→ **Exercise requirements**
Return each line of the records below in which the string "ωPBE" turns up.

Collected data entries
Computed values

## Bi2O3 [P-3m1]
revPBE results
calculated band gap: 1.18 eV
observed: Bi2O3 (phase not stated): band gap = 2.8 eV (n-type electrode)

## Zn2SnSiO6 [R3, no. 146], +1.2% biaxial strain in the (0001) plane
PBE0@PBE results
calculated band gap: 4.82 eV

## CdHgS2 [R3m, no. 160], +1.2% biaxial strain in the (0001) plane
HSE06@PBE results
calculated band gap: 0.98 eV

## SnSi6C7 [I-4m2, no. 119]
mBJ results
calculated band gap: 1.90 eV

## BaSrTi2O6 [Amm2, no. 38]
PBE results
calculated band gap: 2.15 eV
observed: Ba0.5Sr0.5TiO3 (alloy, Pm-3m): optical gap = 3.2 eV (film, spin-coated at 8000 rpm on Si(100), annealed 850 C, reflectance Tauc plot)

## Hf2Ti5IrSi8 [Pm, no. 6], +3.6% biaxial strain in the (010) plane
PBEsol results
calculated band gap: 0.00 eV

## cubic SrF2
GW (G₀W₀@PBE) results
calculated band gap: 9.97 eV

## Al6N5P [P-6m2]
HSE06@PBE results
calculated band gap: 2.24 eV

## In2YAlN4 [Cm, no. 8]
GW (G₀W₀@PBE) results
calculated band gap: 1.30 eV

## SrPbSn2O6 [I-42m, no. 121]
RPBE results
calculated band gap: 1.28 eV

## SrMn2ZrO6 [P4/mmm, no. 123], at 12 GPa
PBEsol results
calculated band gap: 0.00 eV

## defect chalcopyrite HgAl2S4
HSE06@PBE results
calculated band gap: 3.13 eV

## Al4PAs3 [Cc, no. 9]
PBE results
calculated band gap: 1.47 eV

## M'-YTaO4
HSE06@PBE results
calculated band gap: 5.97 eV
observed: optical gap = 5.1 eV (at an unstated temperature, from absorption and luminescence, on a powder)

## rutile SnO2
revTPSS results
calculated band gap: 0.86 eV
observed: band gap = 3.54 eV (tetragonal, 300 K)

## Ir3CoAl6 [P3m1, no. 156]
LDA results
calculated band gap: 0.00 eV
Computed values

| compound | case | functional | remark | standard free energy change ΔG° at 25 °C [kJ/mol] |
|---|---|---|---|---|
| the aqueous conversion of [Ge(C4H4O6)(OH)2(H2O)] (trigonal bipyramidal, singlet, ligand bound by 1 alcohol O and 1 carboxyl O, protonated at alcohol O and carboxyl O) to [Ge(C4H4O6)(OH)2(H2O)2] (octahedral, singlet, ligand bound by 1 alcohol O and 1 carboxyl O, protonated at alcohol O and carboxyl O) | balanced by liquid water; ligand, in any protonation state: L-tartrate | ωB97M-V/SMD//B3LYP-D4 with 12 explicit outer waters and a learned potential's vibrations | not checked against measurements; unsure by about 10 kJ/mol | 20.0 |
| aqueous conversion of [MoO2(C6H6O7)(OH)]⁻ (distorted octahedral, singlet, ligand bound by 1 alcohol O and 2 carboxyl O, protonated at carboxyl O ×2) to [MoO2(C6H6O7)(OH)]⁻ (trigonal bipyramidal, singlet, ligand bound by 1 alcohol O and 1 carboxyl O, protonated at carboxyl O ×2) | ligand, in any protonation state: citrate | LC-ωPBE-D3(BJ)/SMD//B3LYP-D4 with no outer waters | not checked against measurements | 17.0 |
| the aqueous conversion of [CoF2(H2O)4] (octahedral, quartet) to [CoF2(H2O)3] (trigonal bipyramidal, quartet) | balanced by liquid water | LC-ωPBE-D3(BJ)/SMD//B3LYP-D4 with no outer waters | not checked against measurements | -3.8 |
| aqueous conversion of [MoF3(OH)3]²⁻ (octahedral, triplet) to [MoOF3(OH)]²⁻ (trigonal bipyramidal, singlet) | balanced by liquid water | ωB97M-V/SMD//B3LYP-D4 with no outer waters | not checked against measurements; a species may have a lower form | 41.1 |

→ **Answer area**
| aqueous conversion of [MoO2(C6H6O7)(OH)]⁻ (distorted octahedral, singlet, ligand bound by 1 alcohol O and 2 carboxyl O, protonated at carboxyl O ×2) to [MoO2(C6H6O7)(OH)]⁻ (trigonal bipyramidal, singlet, ligand bound by 1 alcohol O and 1 carboxyl O, protonated at carboxyl O ×2) | ligand, in any protonation state: citrate | LC-ωPBE-D3(BJ)/SMD//B3LYP-D4 with no outer waters | not checked against measurements | 17.0 |
| the aqueous conversion of [CoF2(H2O)4] (octahedral, quartet) to [CoF2(H2O)3] (trigonal bipyramidal, quartet) | balanced by liquid water | LC-ωPBE-D3(BJ)/SMD//B3LYP-D4 with no outer waters | not checked against measurements | -3.8 |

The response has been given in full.